The International Day of the World’s Indigenous Peoples is commemorated annually on 9 August – falling on a Saturday this year – in recognition of the first meeting of the UN Working Group on Indigenous Populations, held in Geneva in 1982.

This year’s theme, “Bridging the gap: implementing the rights of Indigenous peoples" also marks the 20th anniversary of the celebration, which dates back to 1994.

“This [Day] comes at a critical moment as the world endeavours to meet the Millennium Development Goals, forge a new vision for sustainable development and prepare the groundwork for the adoption of a new legal climate agreement – all by 2015,” the Secretary-General said.

There are an estimated 370 million indigenous people in some 90 countries across the globe, who constitute 15 per cent of the world’s poor and about one third of the world’s 900 million extremely poor rural people. Practicing unique traditions, they retain social, cultural, economic and political characteristics distinct from those of the dominant societies in which they live.

Also delivering remarks, President of the General Assembly, John Ashe, noted progress made in securing indigenous peoples’ rights over the past two decades, saying that “there is still a long way to go in the journey towards the concerted and decisive action.”

“The historical marginalization of indigenous peoples is still an unfortunate reality in today’s world and in many places, daunting obstacles are a part of daily life,” Mr. Ashe said through a statement delivered by his Special Advisor, Crispin Gregoire.

With the Second International Decade of the World’s Indigenous People coming to an end and the World Conference in September 2014, this year carries particular importance and significance, he noted.

The UN Declaration on the Rights of Indigenous Peoples, adopted by the General Assembly in 2007, recognized their right to self-determination and to freely pursue their economic, social and cultural development.

Also delivering statements this afternoon were Mr.
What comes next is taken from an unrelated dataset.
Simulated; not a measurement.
{"material": "amorphous SiO₂/largely crystalline HfO₂ with an oxide layer of Dy, at 3.6×10¹⁴ cations/cm²", "family": "thinner and thicker dipole layers between amorphous silica and largely crystalline hafnia", "design": {"dopant": "Dy", "codopant": null, "share": 50, "cations": 4}, "added_cations_1e14_per_cm2": {"Dy": 3.63}, "method": "Learned potentials made this structure. NEP89 quenched the two films, and PET-MAD relaxed them, and then, with every mass set to 25 u, melted the middle of the stack at 5000 K, held it at 3200 K for 4.5 ps, cooled it to 1400 K in 9 ps and then to 100 K, and relaxed it. r²SCAN in our DFT code at 500 eV (PAW, Γ point, dipole correction) then relaxed it for up to 12 steps, towards 0.12 eV/Å. Atoms tagged 0 stayed where the potentials put them, and those tagged 2 moved as one body. The undoped stacks' and crystalline oxides' values were calculated beforehand in our DFT code, with the same PAW files. A threshold shift is the vacuum step of a blank, which is the same stack with a layer of HfO₂, less this stack's. The learned potential is poor for open 4f shells, so it melted Y in place of Dy, and only the DFT relaxation tells the two apart. There Dy is trivalent, with its 4f electrons held in the core, so their levels are left out of the gap. The blank's layer has as many cations as this one. What HSE06 adds to the blank is taken from a blank with eight. No cell was tested for whether bonds still join the silica to the hafnia.", "check_against_measurements": "At this dose the method failed its check. With La, Al and Y, mean shifts from the blank were 0.165 V off, where predicting no shift gives 0.166, though the three came out in the measured order. From the stack with no layer, which wasn't the check's zero, they were 0.05 V off. The measured values were interpolated or scaled from other doses, and the other elements and quantities are unchecked at this one. Measured with Dy alone, in other stacks: about −0.25 V from a 1 nm cap, of which an unknown share reached the interface (Van Elshocht et al., Journal of Vacuum Science and Technology B 27, 209, 2009).", "limits": "There is no silicon channel, gate metal or fixed charge, and the layer was put at the interface by hand. The potentials have no explicit long-range electrostatics. PET-MAD's energies favour large dipoles more than r²SCAN's do, so it probably exaggerates differences between layers. The slab's free faces can set its gap. The melt's height is fixed by an assumed volume for each oxide, which the added thickness mostly repeats.", "note": "This is one small glass. Its step scatters from glass to glass by 0.6 to 1.2 V, depending on the layer, so only the mean of many is a prediction. A state's shares are as our DFT code divides it among the atoms, and another division would give other shares.", "caution": "Some of these results are doubtful; see the notes after them.", "zero_of_the_shifts": "The blank only adds HfO₂ to HfO₂, which should shift nothing, yet its vacuum step lies 0.21 ± 0.05 V from that of the stack with no layer, for an unknown cause. So the zero of these shifts is unsure by about that much, and those from the blank were mostly more negative than the measured ones. This layer's mean shift is negative from the blank and positive from the stack with no layer, so the calculation doesn't show which way it moves a threshold.", "threshold_shift_of_all_cells_V": {"mean": -0.096, "standard_error": 0.072, "cells": 127, "mean_from_the_stack_with_no_layer": 0.116}, "r2SCAN": {"vacuum_step_hafnia_less_silica_eV": -0.777, "slab_gap_eV": 3.795, "highest_filled_state_shares": {"Si": 0.02, "O": 0.94, "Hf": 0.03, "Dy": 0.02}, "lowest_empty_state_shares": {"Si": 0.0, "O": 0.49, "Hf": 0.47, "Dy": 0.03}, "threshold_shift_V": 0.278, "largest_force_left_eV_per_angstrom": 0.099, "dopants": {"Dy": {"effective_coordination_number": 5.4, "oxygen_bond_angstrom": 2.27, "share_of_its_oxygens_on_Si": 0.37, "share_of_its_oxygens_on_Hf": 0.68}}, "Si_O_Si_bridges": 43, "oxygens_on_one_Si": 11, "O_O_bonds": 0}, "structure_from_the_learned_potentials": {"cell_angstrom": [10.5, 10.5, 29.0], "elements": "Si O O Si Si Si Si O O Si Si O Si O O O O O O Si O O Si O O O O Si O Si O Si O O O O O O Si O O O Si O Si O Si Si O Si O Si Si O O Si O O O O O O O Si O Si O O O O O O O O O O Hf O O O O O O Hf Hf O Hf Hf Hf Hf O Hf O O Hf Hf Hf O O O O O O Hf Hf O O O O O O O Hf O O Hf O O O O O Hf O Hf O O O O O O O Hf O Hf O Hf Hf O O O Hf O Hf Hf O O O Dy O Dy O Dy O Dy", "tags": "1110011111001010100011011001101010001010101110000111001010011011011101011112112112111111121112112111212211211121221112212111221212211211211122111111111111", "positions_angstrom": [[8.517, 2.9, 12.215], [4.747, 5.033, 10.321], [4.204, 7.512, 10.452], [3.596, 3.694, 6.709], [5.059, 10.08, 8.529], [6.86, 7.115, 14.073], [3.692, 6.081, 10.922], [9.269, 10.226, 12.421], [9.039, 4.18, 13.171], [1.87, 9.077, 12.878], [6.963, 6.134, 8.297], [6.933, 4.547, 8.587], [9.901, 9.532, 11.132], [4.485, 0.013, 5.319], [7.483, 7.193, 12.548], [4.47, 0.942, 7.833], [2.78, 2.418, 13.377], [0.477, 1.61, 7.976], [4.698, 9.013, 7.381], [1.615, 8.083, 7.168], [3.783, 5.988, 12.539], [10.27, 5.769, 9.462], [4.222, 6.594, 6.662], [0.698, 4.358, 11.733], [7.952, 3.528, 10.863], [10.227, 4.294, 7.318], [6.672, 10.283, 8.696], [4.439, 8.95, 11.085], [4.952, 3.639, 12.987], [5.058, 1.201, 6.316], [6.111, 5.616, 13.948], [3.952, 9.093, 5.918], [10.096, 10.486, 9.831], [4.401, 7.62, 5.382], [2.312, 8.982, 5.959], [0.42, 6.954, 7.096], [3.424, 9.254, 12.292], [8.428, 6.353, 7.594], [4.423, 3.534, 9.78], [5.656, 6.439, 7.405], [0.841, 8.887, 11.616], [4.059, 3.789, 8.257], [4.001, 2.446, 12.326], [3.402, 2.92, 10.868], [7.193, 3.235, 9.469], [4.502, 2.638, 5.865], [7.608, 0.792, 7.797], [0.862, 3.185, 7.793], [8.03, 2.126, 8.668], [7.322, 7.856, 11.061], [1.398, 10.415, 13.713], [0.949, 4.936, 10.262], [9.959, 5.845, 7.835], [2.048, 3.235, 6.693], [8.756, 8.46, 10.662], [10.395, 0.1, 8.23], [6.906, 6.971, 9.746], [1.39, 3.783, 9.22], [3.802, 5.15, 6.061], [4.234, 9.97, 9.878], [4.92, 1.186, 12.1], [8.996, 0.065, 7.368], [7.661, 1.985, 13.242], [4.606, 5.079, 13.602], [0.916, 9.347, 7.969], [0.212, 3.664, 13.168], [5.754, 2.626, 9.829], [6.074, 8.978, 11.461], [6.688, 1.162, 6.481], [2.194, 5.957, 10.404], [2.917, 7.122, 7.577], [7.922, 6.643, 15.236], [1.019, 8.454, 18.997], [4.071, 2.618, 19.424], [9.283, 8.569, 17.324], [6.792, 0.219, 23.681], [7.971, 2.576, 17.599], [2.465, 10.228, 16.698], [8.722, 5.996, 22.041], [1.535, 3.517, 19.101], [7.737, 0.602, 18.256], [9.986, 3.955, 21.3], [1.397, 7.518, 16.503], [8.19, 10.052, 16.503], [1.978, 6.131, 14.988], [9.682, 2.69, 18.65], [3.078, 1.247, 18.043], [5.195, 6.883, 19.059], [0.268, 2.28, 20.289], [5.32, 5.796, 22.551], [9.096, 7.492, 19.894], [5.612, 2.359, 20.843], [6.366, 8.38, 19.79], [3.633, 9.387, 22.509], [6.021, 10.167, 18.881], [10.342, 5.874, 20.698], [7.659, 7.574, 21.335], [3.998, 0.025, 19.722], [5.776, 8.27, 14.376], [3.805, 5.218, 18.881], [6.705, 4.797, 23.525], [8.495, 1.678, 15.927], [0.425, 7.497, 21.805], [5.552, 9.838, 22.491], [2.145, 6.701, 18.326], [3.425, 7.477, 20.093], [7.466, 2.662, 21.591], [6.171, 6.08, 20.769], [0.374, 2.457, 14.377], [9.095, 4.378, 16.742], [2.044, 2.459, 21.426], [1.882, 5.179, 16.867], [2.797, 0.531, 21.253], [6.118, 7.866, 22.661], [3.824, 2.715, 16.832], [0.735, 9.235, 17.097], [6.531, 8.974, 17.188], [6.438, 0.251, 20.874], [4.678, 4.083, 21.528], [1.45, 2.064, 16.738], [3.566, 6.527, 23.053], [2.932, 4.035, 20.483], [7.802, 10.099, 14.588], [2.33, 1.27, 14.908], [8.601, 9.253, 21.952], [9.945, 0.787, 21.396], [0.776, 4.891, 14.176], [8.957, 2.383, 23.63], [1.95, 7.81, 13.874], [1.893, 5.622, 21.018], [4.513, 1.273, 22.077], [0.558, 3.749, 17.341], [3.877, 7.533, 17.554], [8.234, 0.912, 22.511], [6.416, 5.78, 17.948], [10.318, 9.171, 20.702], [8.359, 4.038, 22.726], [0.087, 5.754, 18.673], [1.463, 0.793, 19.451], [10.206, 10.314, 15.741], [2.516, 7.655, 21.809], [1.511, 9.586, 21.557], [9.512, 0.848, 14.028], [5.051, 3.844, 17.797], [4.868, 0.394, 17.447], [6.494, 3.487, 16.441], [4.165, 0.321, 14.705], [6.001, 0.014, 13.417], [9.994, 2.23, 12.202], [8.525, 6.547, 17.544], [6.462, 2.901, 18.987], [7.756, 4.326, 14.935], [3.766, 5.267, 14.953], [4.512, 9.153, 16.115]]}, "structure_after_r2SCAN": {"cell_angstrom": [10.5, 10.5, 29.0], "elements": "Si O O Si Si Si Si O O Si Si O Si O O O O O O Si O O Si O O O O Si O Si O Si O O O O O O Si O O O Si O Si O Si Si O Si O Si Si O O Si O O O O O O O Si O Si O O O O O O O O O O Hf O O O O O O Hf Hf O Hf Hf Hf Hf O Hf O O Hf Hf Hf O O O O O O Hf Hf O O O O O O O Hf O O Hf O O O O O Hf O Hf O O O O O O O Hf O Hf O Hf Hf O O O Hf O Hf Hf O O O Dy O Dy O Dy O Dy", "tags": "1110011111001010100011011001101010001010101110000111001010011011011101011112112112111111121112112111212211211121221112212111221212211211211122111111111111", "positions_angstrom": [[8.44, 2.833, 12.214], [4.747, 5.054, 10.299], [4.147, 7.527, 10.355], [3.596, 3.694, 6.709], [5.059, 10.08, 8.529], [6.843, 7.158, 14.031], [3.681, 6.098, 10.88], [9.296, 10.172, 12.416], [8.918, 4.119, 13.185], [1.892, 9.087, 12.879], [6.963, 6.134, 8.297], [6.933, 4.547, 8.587], [9.93, 9.5, 11.122], [4.485, 0.013, 5.319], [7.496, 7.199, 12.523], [4.47, 0.942, 7.833], [2.733, 2.482, 13.382], [0.477, 1.61, 7.976], [4.698, 9.013, 7.381], [1.615, 8.083, 7.168], [3.813, 6.074, 12.495], [10.255, 5.766, 9.461], [4.222, 6.594, 6.662], [0.584, 4.324, 11.711], [7.934, 3.502, 10.86], [10.227, 4.294, 7.318], [6.672, 10.283, 8.696], [4.426, 8.929, 11.042], [4.918, 3.69, 12.96], [5.058, 1.201, 6.316], [6.064, 5.672, 13.939], [3.952, 9.093, 5.918], [10.117, 10.477, 9.835], [4.401, 7.62, 5.382], [2.312, 8.982, 5.959], [0.42, 6.954, 7.096], [3.447, 9.225, 12.279], [8.428, 6.353, 7.594], [4.414, 3.55, 9.78], [5.656, 6.439, 7.405], [0.868, 8.851, 11.613], [4.059, 3.789, 8.257], [3.95, 2.499, 12.321], [3.365, 2.98, 10.863], [7.175, 3.229, 9.463], [4.502, 2.638, 5.865], [7.608, 0.792, 7.797], [0.862, 3.185, 7.793], [8.03, 2.126, 8.668], [7.334, 7.858, 11.036], [1.433, 10.442, 13.678], [0.914, 4.918, 10.266], [9.959, 5.845, 7.835], [2.048, 3.235, 6.693], [8.775, 8.443, 10.631], [10.395, 0.1, 8.23], [6.903, 6.964, 9.739], [1.39, 3.783, 9.22], [3.802, 5.15, 6.061], [4.227, 9.992, 9.875], [4.83, 1.221, 12.092], [8.996, 0.065, 7.368], [7.581, 1.866, 13.174], [4.57, 5.134, 13.564], [0.916, 9.347, 7.969], [0.11, 3.648, 13.164], [5.735, 2.625, 9.829], [6.064, 8.954, 11.409], [6.688, 1.162, 6.481], [2.165, 5.924, 10.444], [2.917, 7.122, 7.577], [7.89, 6.694, 15.213], [0.92, 8.252, 18.946], [3.924, 2.426, 19.274], [9.179, 8.576, 17.435], [6.647, 0.019, 23.563], [7.83, 2.475, 17.512], [2.385, 10.06, 16.6], [8.577, 5.796, 21.923], [1.393, 3.343, 18.989], [7.551, 0.51, 18.161], [9.841, 3.755, 21.182], [1.168, 7.375, 16.465], [8.102, 9.959, 16.429], [1.889, 6.102, 14.958], [9.548, 2.54, 18.544], [2.934, 1.044, 17.969], [5.077, 6.663, 18.925], [0.121, 2.093, 20.176], [5.175, 5.596, 22.433], [8.947, 7.262, 19.778], [5.461, 2.18, 20.718], [6.257, 8.165, 19.642], [3.488, 9.187, 22.391], [5.906, 9.975, 18.767], [10.202, 5.669, 20.598], [7.514, 7.374, 21.217], [3.85, -0.177, 19.624], [5.719, 8.278, 14.279], [3.694, 5.014, 18.757], [6.559, 4.597, 23.407], [8.465, 1.547, 15.902], [0.279, 7.296, 21.687], [5.407, 9.638, 22.373], [2.018, 6.544, 18.252], [3.303, 7.263, 19.989], [7.321, 2.462, 21.474], [6.024, 5.874, 20.646], [0.286, 2.496, 14.425], [8.945, 4.301, 16.703], [1.899, 2.259, 21.308], [1.779, 5.022, 16.773], [2.651, 0.33, 21.136], [5.973, 7.666, 22.543], [3.675, 2.468, 16.613], [0.638, 9.14, 17.06], [6.434, 8.85, 17.062], [6.293, 0.051, 20.756], [4.533, 3.882, 21.41], [1.312, 1.87, 16.731], [3.421, 6.327, 22.935], [2.787, 3.843, 20.355], [7.75, 10.027, 14.515], [2.39, 1.29, 14.907], [8.456, 9.053, 21.834], [9.8, 0.587, 21.278], [0.663, 4.929, 14.108], [8.812, 2.183, 23.512], [1.987, 7.839, 13.912], [1.748, 5.422, 20.901], [4.368, 1.073, 21.96], [0.424, 3.598, 17.219], [3.736, 7.372, 17.437], [8.089, 0.711, 22.394], [6.317, 5.634, 17.78], [10.182, 8.968, 20.591], [8.214, 3.838, 22.608], [-0.029, 5.58, 18.573], [1.305, 0.585, 19.322], [10.115, 10.126, 15.648], [2.371, 7.454, 21.691], [1.366, 9.386, 21.439], [9.482, 0.791, 14.019], [4.877, 3.642, 17.595], [4.741, 0.23, 17.376], [6.359, 3.32, 16.285], [4.151, 0.278, 14.66], [5.953, 0.005, 13.35], [9.939, 2.2, 12.235], [8.448, 6.504, 17.539], [6.287, 2.803, 18.862], [7.651, 4.39, 14.931], [3.702, 5.267, 14.906], [4.413, 9.023, 15.995]]}, "notes_on_the_results": {"known_limit": "Where our DFT code holds a lanthanide's 4f shell in the core, it uses pslibrary's PAW files with an added f projector. That projector was set by agreement with VASP, so a repeat in VASP isn't wholly independent. "}, "run_times": ["melt and quench of 2 cells with the learned potential PET-MAD, 64 runs (154 atoms): 2,453 to 8,651 s each on 4 vCPUs (AMD EPYC, Intel Xeon).", "r²SCAN relaxation in our DFT code, 128 runs (154 atoms): 119 to 1,497 s each on 16 vCPUs (AMD EPYC, Intel Xeon).", "HSE06 single point in our DFT code, 4 runs (154 atoms): 420 to 805 s each on 16 vCPUs (AMD EPYC, Intel Xeon)."]}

Wu, in his capacity as Under-Secretary-General of Economic and Social Affairs, Daniela Bas, Director of the Division for Social Policy and Development, and Grand Chief Edward John, Vice Chair of the UN Permanent Forum on Indigenous Issues. An interactive dialogue followed, as well as a screening of a documentary film titled “Guswenta: Renewing the Two Row Wampum.”

The film tells the story of the Two Row Campaign which culminated in 2013 with over 200 indigenous and non-indigenous people arriving in Manhattan after having collectively travelled hundreds of miles on rivers by canoe, and by road on horseback to honour the first treaty – the Two Row Wampum – concluded between Dutch immigrants and the Haudenosaunee (a confederacy of six nations, with its seat in the Onondaga nation in New York State) in 1613.